In their first project since exiting “The West Wing,” Aaron Sorkin and Thomas Schlamme will join forces at New Line on “The Farnsworth Invention,” a drama about how Philo Farnsworth invented TV technology and was robbed of the glory by broadcast pioneer David Sarnoff.
Project was sold as a spec package. After entering into exclusive negotiations early this week, New Line agreed to pay $2.5 million against 2% of gross for Sorkin to write and produce, with Schlamme receiving just north of $1 million to direct the film and produce.

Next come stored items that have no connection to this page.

1. gaseous [La(tBu)3]2: PBE0-D3(BJ) dipole moment 1.09 D, HOMO energy -4.99 eV, theoretical HOMO-LUMO gap 4.54 eV, zero-point energy 1877.7 kJ/mol, standard entropy at 298 K 978 J/(mol K), harmonic wavenumber of the strongest infrared band 2978 cm-1
2. gaseous [Ag(NEt2)]2: PBE0-D3(BJ) dipole moment 0.01 D, HOMO energy -5.36 eV, theoretical HOMO-LUMO gap 3.80 eV, zero-point energy 723.4 kJ/mol, standard entropy at 298 K 555 J/(mol K), harmonic wavenumber of the strongest infrared band 2935 cm-1
3. gaseous CH3SiH2CH2SiH2Cl: ωB97X-D3(BJ) dipole moment 1.85 D
4. gaseous Ge(NH2)2, name: diamidogermanium: ωB97M-V without VV10//ωB97X-D3(BJ) dipole moment 1.15 D
5. pair of neutral P and Re atoms in vacuum, lowest electronic state found, positive if the Re end is positive: scalar-relativistic r2SCAN dipole moment (2 Å apart) 1.27 D
6. gaseous [AlMe2(OAc)]2: PBE0-D3(BJ) dipole moment 1.71 D, HOMO energy -7.03 eV, theoretical HOMO-LUMO gap 6.20 eV, zero-point energy 652.8 kJ/mol, standard entropy at 298 K 644 J/(mol K), harmonic wavenumber of the strongest infrared band 1700 cm-1
7. gaseous Zr(NMe2)2(OH)2, name: bis(dimethylamido)dihydroxozirconium: ωB97M-V without VV10//ωB97X-D3(BJ) dipole moment 0.14 D
8. pair of neutral Mg and Kr atoms in vacuum, lowest electronic state found, positive if the Kr end is positive: scalar-relativistic r2SCAN dipole moment (3 Å apart) 1.71 D, dipole moment (3.25 Å apart) 1.12 D, dipole moment (3.5 Å apart) 0.71 D, dipole moment (3.75 Å apart) 0.43 D
9. gaseous SiMe3(iPr-amd), iPr-amd: N,N'-diisopropylacetamidinato: PBE0-D3(BJ) dipole moment 2.29 D, HOMO energy -6.06 eV, theoretical HOMO-LUMO gap 5.75 eV, zero-point energy 937.0 kJ/mol, standard entropy at 298 K 592 J/(mol K), harmonic wavenumber of the strongest infrared band 1712 cm-1
10. gaseous SeMeCl, name: chloro(methyl)selenium: ωB97M-V without VV10//ωB97X-D3(BJ) dipole moment 2.25 D
11. gaseous Al(OEt)2, name: diethoxoaluminium: ωB97M-V without VV10//ωB97X-D3(BJ) dipole moment 1.22 D
12. gaseous Ca(O2CH)2, name: bis(formato)calcium: ωB97M-V without VV10//ωB97X-D3(BJ) dipole moment 0.01 D
13. gaseous Ni(CO)3(NH3): PBE0-D3(BJ) dipole moment 4.99 D, HOMO energy -6.59 eV, theoretical HOMO-LUMO gap 5.24 eV, zero-point energy 164.5 kJ/mol, standard entropy at 298 K 413 J/(mol K), harmonic wavenumber of the strongest infrared band 2094 cm-1
14. gaseous BH2(OEt): PBE0-D3(BJ) dipole moment 1.76 D, HOMO energy -8.53 eV, theoretical HOMO-LUMO gap 8.07 eV, zero-point energy 242.4 kJ/mol, standard entropy at 298 K 303 J/(mol K), harmonic wavenumber of the strongest infrared band 2645 cm-1
15. gaseous Sn(NH2)4, name: tetraamidotin: ωB97M-V without VV10//ωB97X-D3(BJ) dipole moment 0.00 D
16. gaseous WCl(NH2), name: amidochlorotungsten: ωB97M-V without VV10//ωB97X-D3(BJ) (remark: a ground state's spin is unsure) dipole moment 3.17 D
17. gaseous [ZnH(OH)]2: PBE0-D3(BJ) dipole moment 0.01 D, HOMO energy -7.89 eV, theoretical HOMO-LUMO gap 7.30 eV, zero-point energy 106.3 kJ/mol, standard entropy at 298 K 345 J/(mol K), harmonic wavenumber of the strongest infrared band 446 cm-1
18. pair of neutral H and K atoms in vacuum, lowest electronic state found, positive if the K end is positive: scalar-relativistic r2SCAN dipole moment (1.2 Å apart) 3.10 D, dipole moment (1.3 Å apart) 3.77 D, dipole moment (1.4 Å apart) 4.40 D, dipole moment (1.5 Å apart) 4.96 D, dipole moment (1.6 Å apart) 5.47 D, dipole moment (1.8 Å apart) 6.35 D
19. pair of neutral He and I atoms in vacuum, lowest electronic state found, positive if the I end is positive: scalar-relativistic r2SCAN dipole moment (0.1 Å apart) 1.33 D, dipole moment (0.125 Å apart) 1.42 D, dipole moment (0.15 Å apart) 1.41 D, dipole moment (0.2 Å apart) 1.69 D, dipole moment (0.25 Å apart) 0.43 D, dipole moment (0.3 Å apart) 0.28 D
20. gaseous Ni(acac)2, acac: acetylacetonato: PBE0-D3(BJ) (remark: a ground state's spin is unsure) dipole moment 0.00 D, HOMO energy -6.22 eV, theoretical HOMO-LUMO gap 5.15 eV, zero-point energy 597.7 kJ/mol, standard entropy at 298 K 535 J/(mol K), harmonic wavenumber of the strongest infrared band 1645 cm-1
21. gaseous Ru(EtCp)2: ωB97X-D3(BJ) dipole moment 0.20 D
22. gaseous Rh(NH2NH)(CO)2: ωB97X-D3(BJ) dipole moment 3.92 D
23. pair of neutral Na and Sr atoms in vacuum, lowest electronic state found, positive if the Sr end is positive: scalar-relativistic r2SCAN dipole moment (1.1 Å apart) 2.27 D, dipole moment (1.2 Å apart) 2.29 D, dipole moment (1.3 Å apart) 2.29 D, dipole moment (1.4 Å apart) 3.06 D, dipole moment (1.5 Å apart) 2.75 D, dipole moment (1.6 Å apart) 2.38 D
24. pair of neutral Mg and Ag atoms in vacuum, lowest electronic state found, positive if the Ag end is positive: scalar-relativistic r2SCAN dipole moment (1.1 Å apart) 0.00 D, dipole moment (1.2 Å apart) -0.51 D, dipole moment (1.3 Å apart) -0.54 D, dipole moment (1.4 Å apart) -0.51 D, dipole moment (1.5 Å apart) -0.49 D, dipole moment (1.6 Å apart) -0.48 D
25. gaseous InMe2(NMe3), name: dimethyl(trimethylamine)indium: ωB97M-V without VV10//ωB97X-D3(BJ) dipole moment 3.99 D
26. gaseous SiCl3N(C(CH3)(NCH3))(CH3): PBE0-D3(BJ) dipole moment 7.37 D, HOMO energy -7.14 eV, theoretical HOMO-LUMO gap 6.40 eV, zero-point energy 363.5 kJ/mol, standard entropy at 298 K 482 J/(mol K)
27. gaseous W(CO)3(PH3), name: tricarbonyl(phosphine)tungsten: ωB97M-V without VV10//ωB97X-D3(BJ) dipole moment 6.64 D
28. gaseous MoCl(NH2), name: amidochloromolybdenum: ωB97M-V without VV10//ωB97X-D3(BJ) dipole moment 3.32 D
29. gaseous AsO2Br, name: bromodioxoarsenic: ωB97M-V without VV10//ωB97X-D3(BJ) dipole moment 2.48 D
30. pair of neutral H and Ag atoms in vacuum, lowest electronic state found, positive if the Ag end is positive: scalar-relativistic r2SCAN dipole moment (0.05 Å apart) 0.31 D, dipole moment (0.07 Å apart) 0.34 D, dipole moment (0.1 Å apart) 0.42 D, dipole moment (0.125 Å apart) 0.47 D, dipole moment (0.15 Å apart) 0.49 D, dipole moment (0.2 Å apart) 0.49 D
31. gaseous Re(O)H, name: hydridooxorhenium: ωB97M-V without VV10//ωB97X-D3(BJ) (remark: a ground state's spin is unsure) dipole moment 2.29 D
32. pair of neutral Cu and Ag atoms in vacuum, lowest electronic state found, positive if the Ag end is positive: scalar-relativistic r2SCAN dipole moment (2.2 Å apart) 0.40 D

Calculated properties

a 3-atom Sb cluster on bare monoclinic HfO2(-111), unreacted with the surface by DFT (PBEsol) (remark: the same calculation in r2SCAN+rVV10 missed its lab check; the heaped form may be barely stable, or a saddle) => energy of the heaped or upright form less the flat-lying form 0.98 eV
Co5 cluster on Cu(100), unreacted with the surface by RPBE (remark: the same calculation in r2SCAN+rVV10 missed its lab check) => energy of the heaped or upright form less the flat-lying form -0.32 eV
5-atom Au nanocluster on the hydroxylated α-Al$_2$O$_3$(0001) surface carrying 15.3 bridging OH per nm², unreacted with the surface by r²SCAN+rVV10 (remark: this method missed its lab check; a larger cell may hold a lower, longer shape; the flat form isn't level) => energy of the heaped or upright form less the flat-lying form -0.47 eV
Al5 cluster on Ir(111), unreacted with the surface by r²SCAN+rVV10 (remark: this method missed its lab check; a larger cell may hold a lower, longer shape) => energy of the heaped or upright form less the flat-lying form 1.68 eV
Au_5 cluster on the clean MgO(100) surface, unreacted with the surface by r²SCAN+rVV10 (remark: this method missed its lab check; the program warned about an electronic state; the flat form isn't level) => energy of the heaped or upright form less the flat-lying form -0.21 eV
supported Pd cluster of 4 atoms on α-SiO$_2$(101) (cristobalite) with 4.9 single SiOH/nm², unreacted with the surface by rev-vdW-DF2 (remark: the same calculation in r2SCAN+rVV10 missed its lab check; may include a change of the surface itself; the flat form isn't level) => energy of the heaped or upright form less the flat-lying form -1.57 eV
Ag_6 cluster on the clean Ta-terminated θ-TaN(0001) surface, unreacted with the surface by DFT (PBEsol) (remark: the same calculation in r2SCAN+rVV10 missed its lab check) => energy of the heaped or upright form less the flat-lying form 1.02 eV
rhodium cluster (n = 5) on a bare alpha-phase MoO$_3$(010) substrate, unreacted with the surface by rev-vdW-DF2 (remark: the same calculation in r2SCAN+rVV10 missed its lab check; an atom lies within the surface) => energy of the heaped or upright form less the flat-lying form -0.32 eV
2-atom Ag cluster on clean Ge(100), p(2×2) asymmetric-dimer reconstruction, unreacted with the surface by r²SCAN+rVV10 (remark: this method missed its lab check; an atom lies within the surface) => energy of the heaped or upright form less the flat-lying form 0.69 eV
a 4-atom Ti cluster on bare ZrN(100), unreacted with the surface by RPBE (remark: the same calculation in r2SCAN+rVV10 missed its lab check; the program warned about an electronic state; its magnetic state differs between methods) => energy of the heaped or upright form less the flat-lying form 2.01 eV
Au4 cluster on Rh(111), unreacted with the surface by DFT (PBEsol) (remark: the same calculation in r2SCAN+rVV10 missed its lab check; a larger cell may hold a lower, longer shape) => energy of the heaped or upright form less the flat-lying form 0.59 eV
adsorbed tantalum cluster of 4 atoms on single-layer WSe$_2$, unreacted with the surface by r²SCAN+rVV10 (remark: this method missed its lab check) => energy of the heaped or upright form less the flat-lying form -0.95 eV
Sb6 cluster on Mo(110), unreacted with the surface by DFT (PBEsol) (remark: the same calculation in r2SCAN+rVV10 missed its lab check) => energy of the heaped or upright form less the flat-lying form 4.19 eV
Al_4 cluster on Ru(0001) with a 1/4 ML (2×2) O overlayer in hcp hollow sites, unreacted with the surface by RPBE (remark: the same calculation in r2SCAN+rVV10 missed its lab check; a larger cell may hold a lower, longer shape; rests on an intact structure that is metastable against reacting with the surface) => energy of the heaped or upright form less the flat-lying form 0.69 eV
4-atom magnesium nucleus on the graphene surface, unreacted with the surface by DFT (PBEsol) (remark: the same calculation in r2SCAN+rVV10 missed its lab check; a larger cell may hold a lower, longer shape) => energy of the heaped or upright form less the flat-lying form -0.36 eV
4-atom Al cluster on bare W-terminated WC(0001), unreacted with the surface by RPBE (remark: the same calculation in r2SCAN+rVV10 missed its lab check; a larger cell may hold a lower, longer shape) => energy of the heaped or upright form less the flat-lying form 1.33 eV
6-atom Mo cluster on bare Ti-terminated TiN(111), unreacted with the surface by r²SCAN+rVV10 (remark: this method missed its lab check; a larger cell may hold a lower, longer shape; the slab's magnetism may be an artefact) => energy of the heaped or upright form less the flat-lying form 0.98 eV
a 2-atom Ir cluster on monolayer WS2, unreacted with the surface by r²SCAN+rVV10 (remark: this method missed its lab check; rests on an intact structure that is metastable against reacting with the surface; the flat form isn't level) => energy of the heaped or upright form less the flat-lying form -0.10 eV
a 2-atom Rh cluster on bare β-Mo2N(001), unreacted with the surface by RPBE (remark: the same calculation in r2SCAN+rVV10 missed its lab check; rests on an intact structure that is metastable against reacting with the surface) => energy of the heaped or upright form less the flat-lying form 1.71 eV
adsorbed ruthenium cluster of 4 atoms on single-layer MoSe$_2$, unreacted with the surface by DFT (PBEsol) (remark: the same calculation in r2SCAN+rVV10 missed its lab check; the flat form isn't level) => energy of the heaped or upright form less the flat-lying form -1.06 eV
Cu_4 cluster on the clean GaN(10$\bar{1}$0) surface, unreacted with the surface by rev-vdW-DF2 (remark: the same calculation in r2SCAN+rVV10 missed its lab check; the flat form isn't level) => energy of the heaped or upright form less the flat-lying form 0.40 eV
2-atom Mo cluster on β-Si$_3$N$_4$(10$\bar{1}$0) with 4.5 NH$_2$ and 4.5 NH per nm², unreacted with the surface by r²SCAN+rVV10 (remark: this method missed its lab check; may include a change of the surface itself; the flat form isn't level) => energy of the heaped or upright form less the flat-lying form -0.08 eV
Ag3 cluster on W(110), unreacted with the surface by DFT (PBEsol) (remark: the same calculation in r2SCAN+rVV10 missed its lab check; the heaped form may be barely stable, or a saddle) => energy of the heaped or upright form less the flat-lying form 1.37 eV
a 4-atom Sb cluster on Ta(110), unreacted with the surface by RPBE (remark: the same calculation in r2SCAN+rVV10 missed its lab check; a much lower form may have been missed) => energy of the heaped or upright form less the flat-lying form 4.11 eV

Script is set in the late 1920s, when the 22-year-old genius from Utah became the first to capture a moving image in a box. That led to a skirmish with rival scientist Vladimir Zworykin, who years earlier had filed a patent for the technology even though he hadn’t made it work until Farnsworth’s invention.
Since Zworykin was under the employ of radio giant RCA and Sarnoff, the young mogul who ran the broadcasting giant engaged in a take-no-prisoners battle for control of the invention that would change the world.
New Line president Toby Emmerich made the buy and will oversee the project. “The way (Sorkin) portrayed Philo and Sarnoff on the page, I’d say (they were) two of the best characters I’d read in a movie script over the last 10 years. They are adversaries, but it is subtle and sophisticated. It is a compelling drama that will have the feel of ‘Seabiscuit’ in that it covers one of those periods in the country where everything changed.”
Sorkin and Schlamme met while working on the Sorkin-created series “Sports Night,” and then became exec producers on “The West Wing.”